Monday, July 21, 2014

Beneath the Planet of the Snarks


The story so far … there once was a Snark … but it will be a Boojum, alas!

The Baker is suffering from what we now know to be angst. Once upon a time we would have pinned the label of big, fat crybaby upon him but these are dangerously litigious times for thought-criminals. 

Boojum-angst was first used as a legal defense by the Baker’s legal counsel, the Barrister, AKA Martin Heidegger, in his seminal brief (naughty boy!) : Sein und Zeit. He excused the Baker’s regression into a second childhood with the then-novel defense of angst, which he explained as an objectless and generalized dread occasioned by the growing presence of Nothing. The boojum, a nonexistent being, fit this description nicely and the Barrister won an acquital for his client on the grounds that he was an idiot anyway. We shall see more of the Barrister’s weasel-skills in Fit the Sixth.

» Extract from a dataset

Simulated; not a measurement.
{"formula": "BaV(BO3)2", "space_group": "R-3", "property": "lattice thermal conductivity", "of": {"temperature_K": 300}, "method": {"name": "harmonic phonons by finite displacements in r²SCAN+U", "program": "Our DFT code for the forces and phonopy 4.13 for the interpolation, with our own scripts for the force constants and sums", "known_error": "In our tests of r²SCAN, 11 of 136 crystals with a measured structure had an imaginary mode, and in 7 crystals whose lowest mode was at 20i to 73i cm⁻¹, VASP's lay within 9 cm⁻¹ of it."}, "notes": ["Wavevectors q are in the reciprocal axes of the conventional cell.", "The remaining notes are on the crystal's structure and ground state.", "r²SCAN+U can choose the wrong magnetic order, or give one to a crystal that really has none.", "A U can give moments to a compound with one d electron that really has none, as it does the metal SrVO₃, and VO₂, whose ions really pair."], "caution": "Some of these results are doubtful; see the notes after them.", "structure": {"cell": {"a": 5.019, "c": 16.246}, "sites": [["Ba", "3a", 0, 0, 0], ["V", "3b", 0, 0, 0.5], ["B", "6c", 0, 0, 0.2321], ["O", "18f", 0.0218, 0.4733, 0.9029]], "relaxed_in": "r²SCAN+U (U = 1 eV on V)", "starting_structure": "a calculated one from the Alexandria database"}, "values": {"conductivity_W_per_m_K": null}, "ground_state": {"method": "r²SCAN+U", "program": "our DFT code", "energy_above_hull_meV_per_atom": 41, "magnetic_order": "ferromagnetic", "kind_of_order_is_decided_in_this_method": false}, "notes_on_the_results": {"notes": ["No conductivity was calculated, since the Boltzmann equation needs every phonon to be real.", "There are imaginary modes at 1 of the 4 wavevectors that were calculated. The lowest calculated mode is 36i cm⁻¹ at q = (0, 0, 3/2). It has 64% of its kinetic energy on O and 31% on Ba. O moves furthest. So the crystal would distort at 0 K, unless zero-point motion prevents it. Heat can make such a structure stable, which harmonic phonons can't show.", "The remaining notes are on the crystal's structure and ground state.", "The magnetic order is undecided, since the lowest states are too close to rank with confidence.", "The gap depends on the order: in r²SCAN+U and on the same k-points, another state, with opposed spins and no net moment, has a gap that is 0.09 eV wider."]}, "run_times": {"this_property": ["Our DFT code, r²SCAN+U single point (10 atoms, 200 k-points, spin-polarised): 15 s on 4 vCPUs (AMD EPYC).", "Our DFT code, r²SCAN+U single point, 50 runs (spin-polarised): from 13 s (10 atoms, 200 k-points) to 41 s (20 atoms, 100 k-points) on 16 vCPUs (AMD EPYC), summing to 24 min.", "Our DFT code, PBEsol+U single point, 5 runs (10 atoms, spin-polarised): from 5 s (50 k-points, light settings) to 14 s (400 k-points) on 4 vCPUs (AMD EPYC), summing to 37 s.", "Our DFT code, PBEsol+U search for the lowest filling of the orbitals, 2 runs (10 atoms, 25 k-points, spin-polarised, light settings): 6 to 35 s each on 4 vCPUs (AMD EPYC).", "Our DFT code, PBEsol+U relaxation (10 atoms, 81 k-points, spin-polarised, 6 steps): 13 s on 4 vCPUs (AMD EPYC).", "Our DFT code, PBEsol+U single point with band energies (10 atoms, 400 k-points, bands at 139 k-points, spin-polarised): 14 s on 16 vCPUs (AMD EPYC).", "Our DFT code, PBEsol+U single point with band energies, 2 runs (10 atoms, 400 k-points, spin-polarised): 15 s (bands at 38 k-points) and 17 s (bands at 51 k-points) on 4 vCPUs (AMD EPYC).", "Our DFT code, PBEsol+U DFPT permittivity and Born charges with their ground state (10 atoms, 200 k-points, further k-points of its own for the field's response, spin-polarised): 17 s on 16 vCPUs (AMD EPYC).", "phonopy, phonon spectrum and thermal properties from given force constants (10 atoms): 5 s on 4 vCPUs (Intel Xeon).", "phonopy, phonon density of states from given force constants (10 atoms): 3 s on 4 vCPUs (Intel Xeon).", "Together these used 6.6 vCPU-hours."]}}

From whence comes this fashion to label all things boojum in the German language? Angst, schadenfreude, strafe (straffen), weltschmertz — all of ‘em teutonic and hardly a laugh in the lot. May we quote the poet Heinrich Heine (finally getting some good reviews in the doggedly illiterate American press) on this subject :

"… the Germans have the curious custom of always attaching a thought to whatever they do.”

Schnitzel for thought, indeed! All it needs is this mustard-like condiment, from the cupboard of the truly inspired and genuinely missed American illustrator, Edward Gorey :

"I have a dumb theory that a creative piece of art is only interesting if it purports to be about something and is really about something else."

Milord, the defense rests in its usual, pretzel-like position. Like the Baker — at play in the ontic fields of the lord — to all the above charges of unlawful boojumizing and multiple neologizing we shall plead : ignorance, madam, pure ignorance. Or in the very best Clochetic-cum-Orwellian manner : ignorance, madam, double-plus pure ignorance.